WASHINGTON — For a few hours a week, parents and their 2-year-olds meet for a play group on Capitol Hill. But, the kids and their parents drew scrutiny from the D.C. government, which threatened regulation, setting off alarms among parents and the city council.
The Office of the State Superintendent of Education demanded in September that the play group, the Capitol Hill Cooperative Play School, hire a full-time staff person with a degree in early childhood education.
“It’s just a play group, just parents switching off, watching each other’s children play, for free,” said Lis Kidder, who takes part in the play group with her 2-year-old.
The play group meets in a room at the Lutheran Church of the Reformation on East Capitol Street Northeast. It was founded by congregants of the church and has served the neighborhood since 1973, handed off each year or so to new sets of parents.
“Look, we’re just having a play group for three hours on a Friday. No one’s getting paid. We’re not running a business, and we’re perfectly capable of doing this without government oversight,” Kidder said.
After OSSE decided to regulate the play group, the D.C. Council blew the whistle on the bureaucracy, approving emergency legislation to protect the group from regulation by OSSE.
“I think it’s an overreach by the government to come in and try to regulate something that’s been an informal cooperative play group by parents for the last 40 years and has worked incredibly well,” said Ward 6 Council member Charles Allen. “And, these parents care, first and foremost, about the health and safety of their kids.”
He added, “It’s basically the government trying to apply a kind of one-size-fits-all approach here and trying to treat something that is not day care as if it were full-fledged day care.”
Other play groups in Petworth and elsewhere in the city could be threatened by the moves to regulate them. Kidder said the five-decade-old Capitol Hill group couldn’t afford to hire a full-time staff person.

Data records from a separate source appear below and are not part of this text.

Crystal record: ZnPtSe2 (P-3m1)

ZnPtSe2 was derived from MnPtTe2 (P-3m1; itself made from MnTe by substitution) by replacing Te by Se, then replacing Mn by Zn.

Structure relaxed by PBE in the program VASP. Relaxed separately: the machine-learned potential SevenNet-0.

Computing times, on virtual CPUs of a shared server
Method | k-points | One run
PBE (VASP) | 11×11×4 | 3.4 min on 1 CPU
SevenNet-0 | n/a | under 1 s on 1 CPU
One run is the wall time to compute the 8-atom cell from scratch, at fixed geometry with those k-points, plus any analysis of its bands, orbitals and charges, which differs between methods.

A machine-learned potential finds that this structure, once disturbed, distorts and gains at least 123 meV per atom. The density of states is a broadened average over interpolated bands, and can be 20% or more from the value at the Fermi level itself.

{"space_group": "P-3m1 (No. 164)", "abc_angstrom": [4.143, 4.143, 5.311], "angles": [90, 90, 120], "sites": [["Zn", "1a", 0, 0, 0], ["Se", "2d", 0.3333, 0.6667, 0.2751], ["Pt", "1b", 0, 0, 0.5]]}

Method | Formation energy (eV/atom) | Volume per atom (Å³) | Density of states within 0.4 eV of E_F (states/eV per atom)
PBE | −0.177 | 19.73 | 0.53
SevenNet-0 | −0.301 | 19.35 | n/a

It has no band gap in PBE, and the states at the Fermi level are mainly Pt d and Se p.

At 0 K, SevenNet-0 finds it unstable, with imaginary vibration at the zone centre (down to 58i cm⁻¹).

CoCrP2 (P21/m)

The starting structure is a calculated one from the Open Quantum Materials Database.

Structure relaxed by r2SCAN in our DFT code. Relaxed separately: PBEsol (our DFT code), the machine-learned potential SevenNet-l3i5 and the hybrid HSE06 (our DFT code).

Computing times, on virtual CPUs of a shared AMD EPYC server
Method | k-points | One run
r2SCAN (our DFT code) | 7×12×6 | 80 s on 1 CPU
r2SCAN (VASP) | 7×12×6 | not given
PBEsol (our DFT code) | 7×12×6 | 55 s on 1 CPU
MS-PBEl (VASP) | 7×12×6 | not given
r2SCAN+rVV10 (our DFT code) | 7×12×6 | 63 s on 1 CPU
HSE06 (our DFT code) | 7×11×6 | 55 s on 6 CPUs
SevenNet-l3i5 | n/a | under 1 s on 1 CPU
PBEsol+DMFT (w2dynamics) | 12×8×6 | not given
One run is the wall time to compute the 8-atom cell from scratch, at fixed geometry with those k-points, plus any analysis of its bands, orbitals and charges, which differs between methods. DMFT's k-points and times are for primitive cells, which can have fewer atoms, and one run covers its bands and all the iterations of its loop.

The properties listed below are for a state with no moment on Co or Cr. The formation energy's elemental references include orthorhombic P. HSE06 tends to make a metal's bands too wide and its moments too large, so a GGA is often nearer to measurement. The density of states is a broadened average over interpolated bands, and can be 20% or more from the value at the Fermi level itself.

data_CoCrP2
_symmetry_space_group_name_H-M 'P21/m'
_symmetry_Int_Tables_number 11
_cell_length_a 5.17
_cell_length_b 3.105
_cell_length_c 5.796
_cell_angle_alpha 90
_cell_angle_beta 90.39
_cell_angle_gamma 90
loop_
_atom_site_label
_atom_site_fract_x
_atom_site_fract_y
_atom_site_fract_z
P1 0.809 0.25 0.4358
P2 0.3114 0.25 0.0754
Cr1 0.0058 0.75 0.1921
Co1 0.4954 0.25 0.7068

At 0 K, PBEsol finds no imaginary vibration at the zone centre.

Formation energy (eV/atom): r2SCAN gives −0.476, PBEsol gives −0.688, SevenNet-l3i5 gives −0.618, HSE06 gives −0.248
Bulk modulus (GPa): PBEsol gives 219, SevenNet-l3i5 gives 185, HSE06 gives 223
Density of states within 0.4 eV of E_F (states/eV per atom): r2SCAN gives 0.61, PBEsol gives 0.64, HSE06 gives 0.36
Shear modulus (GPa): PBEsol gives 131, SevenNet-l3i5 gives 82, HSE06 gives 136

Computed properties of GeSn5C2 (P3m1)

This crystal was built from GeSi5C2 (P3m1; itself made from Si by substitution) by replacing Si by Sn.

The geometry is from PBEsol (our DFT code, 420 eV cutoff) under symmetry constraints. Values from the hybrid HSE06 (our DFT code), the machine-learned potential MACE-MPA-0 and r2SCAN (our DFT code) follow a separate relaxation.

Computing times, on virtual CPUs of a shared AMD EPYC server
Method | k-points | One run
PBEsol (our DFT code) | 11×11×3 | 54 s on 1 CPU
r2SCAN (our DFT code) | 11×11×3 | 52 s on 1 CPU
HSE06 (our DFT code) | 9×9×3 | 74 s on 6 CPUs
MACE-MPA-0 | n/a | under 1 s on 1 CPU
One run is the wall time to compute the 8-atom cell from scratch, at fixed geometry with those k-points, plus any analysis of its bands, orbitals and charges, which differs between methods.

The cell's proportions changed by 41% as it relaxed. A machine-learned potential finds that this structure, once disturbed, distorts and gains at least 49 meV per atom. The formation energy's elemental references include diamond-cubic C. HSE06 tends to make a metal's bands too wide and its moments too large, so a GGA is often nearer to measurement. The density of states is a broadened average over interpolated bands, and can be 20% or more from the value at the Fermi level itself.

Method | Formation energy (eV/atom) | Volume per atom (Å³) | Density of states at E_F (states/eV per atom) | Highest phonon at Γ (cm⁻¹)
PBEsol | 0.556 | 22.11 | 0.36 | 615
HSE06 | 0.666 | 22.72 | 0.31 | 629
MACE-MPA-0 | 0.557 | 23.06 | n/a | 538
r2SCAN | 0.629 | 22.78 | 0.34 | 637

It has no band gap in PBEsol. It has none in HSE06 either. TM in the program VASP has no result, as its relaxation didn't settle in 14 steps.

At 0 K, PBEsol finds a vibration that is very soft or unstable. In PBEsol it is unstable against its elements.

The crystal is trigonal, P3m1 (No. 156), with a = 3.442 Å, c = 17.243 Å. Its sites are C 1b (1/3, 2/3, 0.3022), 1b (1/3, 2/3, 0.7734); Sn 1a (0, 0, 0.0805), 1a (0, 0, 0.2517), 1a (0, 0, 0.5507), 1a (0, 0, 0.7274), 1b (1/3, 2/3, 0.9003); Ge 1b (1/3, 2/3, 0.4139).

The D.C. Council is working on a permanent fix that would keep the play groups out of the regulatory reach of the government.
“We introduced permanent legislation … so that we can move something forward … to make sure the city’s interests are protected from a health and safety standpoint, but to make sure we’re not closing the door on these types of informal play groups that really are great for the kids and great for the families,” Allen said.